Child1 and Holdco1, Child2 and Holdco2, Child3 and Holdco3, will jointly elect in prescribed form and within the time period referred to in subsection 85(6) to have the provisions of subsection 85(1) apply to each transfer. The agreed amount in respect of the shares so transferred will be:
(i) in the case of Child1 and Holdco1, Child2 and Holdco2, equal to an amount up to $XXXXXXXXXX, which amount will not be less than the lesser of the amounts described in subparagraphs 85(1)(c.1)(i) and (ii) of the Act, nor will it exceed the aggregate FMV of the Opco Common Shares so transferred to Holdco1 and Holdco2, as the case may be; and
(ii) in the case of Child3 and Holdco3, equal to the lesser of the amounts described in subparagraphs 85(1)(c.1)(i) and (ii) of the Act.
For the purpose of the BCA, the amount to be added to the capital of the Holdco1 Common Shares, the Holdco2 Common Shares and the Holdco3 Common Shares, as the case may be, will be equal to the aggregate PUC of the Opco Common Shares so transferred to Holdco1, 2 and 3, as the case may be.
15. Opco will use cash or near cash property to repay $XXXXXXXXXX to each of Child1 and Child3, and $XXXXXXXXXX to Child2.
16. On or before XXXXXXXXXX, Opco will transfer each of its Rental Properties separately to either Holdco1, 2 or 3 in a sequential order as directed by Opco.
As sole consideration for such transfers,
(a) Holdco1 will issue, to Opco, Holdco1 Second Class Preferred Shares having an aggregate redemption amounts and FMV of $XXXXXXXXXX equal to the aggregate FMV of the Rental Properties so transferred to Holdco1;
(b) Holdco2 will issue, to Opco, Holdco2 Second Class Preferred Shares having an aggregate redemption amounts and FMV of $XXXXXXXXXX equal to the aggregate FMV of the Rental Properties so transferred to Holdco2; and
(c) Holdco3 will issue, to Opco, Holdco3 Second Class Preferred Shares having an aggregate redemption amounts and FMV of $XXXXXXXXXX equal to the aggregate FMV of the Rental Properties so transferred to Holdco3.
Opco, Holdco1, Holdco2 and Holdco3 will jointly elect pursuant to subsection 85(1), in prescribed form and within the time referred to in subsection 85(6), with respect to the transfer to each of Holdco1, Holdco2 and Holdco3 of any eligible property of Opco that has a FMV in excess of its cost amount.
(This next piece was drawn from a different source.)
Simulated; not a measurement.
{"formula": "YPd2Ga3", "space_group": "Cmcm", "property": "plasma frequency and Fermi velocity", "method": {"name": "r²SCAN", "program": "The DFT code and BoltzTraP2 26.3.1", "known_error": "In our tests on 28 metals, its plasma frequencies missed the measured ones by 13% in the median and were mostly too high, most of all in the magnets Fe and FeSn, at 1.7 and 2.6 times the measured."}, "notes": ["BoltzTraP2 interpolated the bands from 1134 irreducible k-points. The sums over the Fermi surface are at 300 K, without spin–orbit coupling. The plasma frequency is Drude's, unscreened. All electrons are taken to have one mean free path λ, which isn't calculated. Correlations that make electrons heavier are left out."], "values": {"plasma_frequency_eV": 4.09, "rms_fermi_velocity_1e5_m_per_s": 4.7, "resistivity_times_mean_free_path_1e-16_ohm_m2": 15.4, "lowest_plasma_frequency_eV": 3.63, "highest_plasma_frequency_eV": 4.65, "resistivity_times_mean_free_path_along_best_axis_1e-16_ohm_m2": 12.5, "resistivity_times_mean_free_path_along_worst_axis_1e-16_ohm_m2": 18.5}, "structure": {"cell": {"a": 9.379, "b": 8, "c": 5.671}, "sites": [["Y", "4c", 0, 0.156, 0.25], ["Pd", "8e", 0.2754, 0, 0], ["Ga", "4c", 0, 0.5271, 0.25], ["Ga", "8g", 0.1538, 0.7859, 0.25]], "relaxed_in": "r²SCAN", "starting_structure": "a calculated one from the Alexandria database"}, "ground_state": {"method": "r²SCAN", "program": "dft", "energy_above_hull_meV_per_atom": 85, "magnetic_order": "none"}, "notes_on_the_results": {"notes": ["The plasma frequency is 4.65 eV along a, 3.94 along b and 3.63 along c, with a root mean square of 4.09. On their own k-mesh, these sums have 0.51 states per eV and atom at the Fermi level.", "The resistivity times λ is 12.5 × 10⁻¹⁶ Ω m² along a, 16.5 along c and 18.5 along b, with a harmonic mean of 15.4.", "The remaining notes are on the crystal's structure and ground state.", "Another structure of this formula, one built by analogy with a form of CePd₂Ga₃, in space group P6/mmm, lies 78 meV per atom below the crystal."]}, "run_times": {"this_property": ["r²SCAN single point with band energies, 7 runs (12 atoms, 200 k-points): from 8 s (bands at 168 k-points) to 56 s (bands at 1,134 k-points) on 16 vCPUs, summing to 2.9 min.", "BoltzTraP2, band interpolation and Boltzmann transport, 4 runs (12 atoms, 8 bands): from 5 s (75 irreducible k-points) to 13 s (1,134 irreducible k-points) on 4 vCPUs (AMD EPYC), summing to 33 s.", "Together these used 49 vCPU-minutes."]}}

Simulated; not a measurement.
{"formula": "Sc2Mg2Hf", "space_group": "I4/mmm", "property": "plasma frequency and Fermi velocity", "method": {"name": "r²SCAN", "program": "The DFT code and BoltzTraP2 26.3.1", "known_error": "In our tests on 28 metals, its plasma frequencies missed the measured ones by 13% in the median and were mostly too high, most of all in the magnets Fe and FeSn, at 1.7 and 2.6 times the measured."}, "notes": ["BoltzTraP2 interpolated the bands from 198 irreducible k-points. The sums over the Fermi surface are at 300 K, without spin–orbit coupling. The plasma frequency is Drude's, unscreened. All electrons are taken to have one mean free path λ, which isn't calculated. Correlations that make electrons heavier are left out."], "structure": {"cell": {"a": 3.239, "c": 22.07}, "sites": [["Sc", "4e", 0, 0, 0.4017], ["Mg", "4e", 0, 0, 0.2027], ["Hf", "2a", 0, 0, 0]], "relaxed_in": "r²SCAN", "starting_structure": "a calculated one from the Alexandria database"}, "values": {"plasma_frequency_eV": 3.05, "rms_fermi_velocity_1e5_m_per_s": 3.39, "resistivity_times_mean_free_path_1e-16_ohm_m2": 19.3, "lowest_plasma_frequency_eV": 1.7, "highest_plasma_frequency_eV": 3.53, "resistivity_times_mean_free_path_along_best_axis_1e-16_ohm_m2": 14.4, "resistivity_times_mean_free_path_along_worst_axis_1e-16_ohm_m2": 59.5}, "ground_state": {"method": "r²SCAN", "program": "dft", "energy_above_hull_meV_per_atom": 0, "magnetic_order": "none"}, "notes_on_the_results": {"notes": ["The plasma frequency is 3.53 eV in the ab plane and 1.70 along c, with a root mean square of 3.05. On their own k-mesh, these sums have 0.72 states per eV and atom at the Fermi level.", "The resistivity times λ is 14.4 × 10⁻¹⁶ Ω m² in the ab plane and 59.5 along c, with a harmonic mean of 19.3."]}, "run_times": {"this_property": ["r²SCAN single point with band energies, 3 runs (5 atoms, 400 k-points): from 11 s (bands at 72 k-points) to 19 s (bands at 320 k-points) on 4 vCPUs (AMD EPYC), summing to 47 s.", "BoltzTraP2, band interpolation and Boltzmann transport, 2 runs (5 atoms, 5 bands): 4 s (72 irreducible k-points) and 4 s (198 irreducible k-points) on 4 vCPUs (AMD EPYC).", "Together these used 3.7 vCPU-minutes."]}}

Specifically, the agreed amount in each joint election,
(d) in the case of depreciable property of a prescribed class, will not be less than the least of the amounts specified in subparagraphs 85(1)(e)(i), (ii) or (iii);
(e) in the case of property described in paragraph 85(1)(c.1), will not be less than the lesser of the amounts specified in subparagraphs 85(1)(c.1)(i) or (ii); and
(f) in the case of eligible capital property, will not be less than the least of the amounts specified in subparagraphs 85(1)(d)(i), (ii) or (iii).
In each case, the agreed amount will not exceed the FMV of the respective property.
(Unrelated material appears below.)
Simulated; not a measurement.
{"formula": "HfTa(AsO4)3", "space_group": "R3c", "property": "Bader charges", "method": {"name": "r²SCAN, with Bader's analysis of the density", "program": "our DFT code", "known_error": "In our tests on over 100 crystals, our DFT code's and VASP's mean charges of an element differed by 0.01 e in the median, and by about 0.3 e at most, in perchlorates, where our DFT code's match a calculation with all the electrons."}, "notes": ["A Bader charge is not an oxidation state: in a salt it's usually smaller, and in an alloy it also counts how the atoms share the space.", "Our own script averages the atoms' charges, and gives any maximum of the density on a bond between two like atoms of a non-metal or metalloid to those atoms.", "The values leave out spin–orbit coupling.", "The remaining notes are on the crystal's structure and ground state.", "In a wide-gap oxide of Ti, V, Nb, Ta, Mo or W, the gap in r²SCAN is typically 0 to 15% below the measured edge of absorption, by our tests."], "structure": {"cell": {"a": 9.027, "c": 23.809}, "sites": [["Hf", "6a", 0, 0, 0.0026], ["Ta", "6a", 0, 0, 0.2151], ["As", "18b", 0.0588, 0.3837, 0.2764], ["O", "18b", 0.0431, 0.2002, 0.5542], ["O", "18b", 0.0507, 0.196, 0.2624], ["O", "18b", 0.152, 0.469, 0.6232], ["O", "18b", 0.1899, 0.4666, 0.3326]], "relaxed_in": "r²SCAN", "starting_structure": "a guess, made by putting other elements into another crystal's structure, and relaxing or resizing it with learned potentials"}, "values": {"mean_charges_e": {"Hf": 2.85, "Ta": 3.15, "As": 2.97, "O": -1.24}, "mean_basin_volumes_Å3": {"Hf": 9.8, "Ta": 9.0, "As": 7.7, "O": 17.2}}, "ground_state": {"method": "r²SCAN", "program": "our DFT code", "energy_above_hull_meV_per_atom": 0, "magnetic_order": "none"}, "notes_on_the_results": {"notes": ["The basins leave out 11% of the cell, where the density is under 0.001 electrons per bohr³."]}, "run_times": {"this_property": ["Our DFT code, r²SCAN single point with Bader charges (34 atoms, 4×4×4 k-mesh): 23 s on 16 vCPUs (AMD EPYC)."]}}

Pursuant to the provisions of the BCA, the addition to the capital of the Holdco1 Second Class Preferred Shares, the Holdco2 Second Class Preferred Shares and the Holdco3 Second Class Preferred Shares in respect of the issuance of the Holdoco1 Second Class Preferred Shares, the Holdco2 Second Class Preferred Shares and the Holdco3 Second Class Preferred Shares, as the case may be, will equal the aggregate of the FMV of the property transferred to Holdco1, Holdco2 and Holdco3 as described above.
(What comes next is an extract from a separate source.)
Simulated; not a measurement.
{"formula": "NbRh2Pd2", "space_group": "Cmcm", "property": "plasma frequency and Fermi velocity", "method": {"name": "r²SCAN", "program": "The DFT code and BoltzTraP2 26.3.1", "known_error": "In our tests on 28 metals, its plasma frequencies missed the measured ones by 13% in the median and were mostly too high, most of all in the magnets Fe and FeSn, at 1.7 and 2.6 times the measured."}, "notes": ["BoltzTraP2 interpolated the bands from 1629 irreducible k-points. The sums over the Fermi surface are at 300 K, without spin–orbit coupling. The plasma frequency is Drude's, unscreened. All electrons are taken to have one mean free path λ, which isn't calculated. Correlations that make electrons heavier are left out."], "values": {"plasma_frequency_eV": 3.18, "rms_fermi_velocity_1e5_m_per_s": 2.86, "resistivity_times_mean_free_path_1e-16_ohm_m2": 16.8, "lowest_plasma_frequency_eV": 2.75, "highest_plasma_frequency_eV": 3.53, "resistivity_times_mean_free_path_along_best_axis_1e-16_ohm_m2": 13.0, "resistivity_times_mean_free_path_along_worst_axis_1e-16_ohm_m2": 22.9}, "structure": {"cell": {"a": 3.896, "b": 19.568, "c": 3.889}, "sites": [["Nb", "4c", 0, 0.1552, 0.25], ["Rh", "4c", 0, 0.3516, 0.25], ["Rh", "4c", 0, 0.7499, 0.25], ["Pd", "4c", 0, 0.5512, 0.25], ["Pd", "4c", 0, 0.9467, 0.25]], "relaxed_in": "r²SCAN", "starting_structure": "a calculated one from the Alexandria database"}, "ground_state": {"method": "r²SCAN", "program": "dft", "energy_above_hull_meV_per_atom": 54, "magnetic_order": "none"}, "notes_on_the_results": {"notes": ["The plasma frequency is 3.53 eV along c, 3.23 along a and 2.75 along b, with a root mean square of 3.18. On their own k-mesh, these sums have 0.70 states per eV and atom at the Fermi level.", "The resistivity times λ is 13.0 × 10⁻¹⁶ Ω m² along c, 17.3 along a and 22.9 along b, with a harmonic mean of 16.8."]}, "run_times": {"this_property": ["r²SCAN single point with band energies (10 atoms, 280 k-points, bands at 96 k-points): 55 s on 4 vCPUs (Intel Xeon).", "r²SCAN single point with band energies, 7 runs (10 atoms, 280 k-points): from 10 s (bands at 258 k-points) to 21 s (bands at 814 k-points) on 16 vCPUs (AMD EPYC), summing to 1.9 min.", "BoltzTraP2, band interpolation and Boltzmann transport, 4 runs (10 atoms, 10 bands): from 4 s (96 irreducible k-points) to 20 s (1,629 irreducible k-points) on 4 vCPUs (AMD EPYC), summing to 34 s.", "Together these used 36 vCPU-minutes."]}}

17. After the transfer of the Opco's Rental Properties to Holdco1, Holdco2 and Holdco3 as described in paragraph 16 above,
(a) XXXXXXXXXX full-time employees of Opco including Child1 will work for Holdco1;
(b) XXXXXXXXXX full-time employees of Opco including Child2 will work for Holdco2; and
(c) XXXXXXXXXX full-time employees including Child3 will work for Holdco3.
As a condition of the proposed transactions described herein, Child1, 2 and 3, and Holdco1, 2 and 3 will enter into an agreement regarding the management, following the completion of the proposed transactions described herein, of the Rental Properties owned by each of Holdco1, 2 and 3.
Opco will enter into a separate Declaration of Bare Trust and Agency Agreement ("Agreement") with each respective Holdco. The terms and conditions of each Agreement will, inter alia, include the following:
(i) Opco will hold legal title to the Rental Properties as nominee, agent and bare trustee for the sole benefit and account of the respective Holdco as principal and beneficial owner; and
(ii) Opco will not deal with the Rental Properties in any way, or execute any instrument, document or encumbrance in respect of the Rental Properties without prior written consent or direction of the respective Holdco.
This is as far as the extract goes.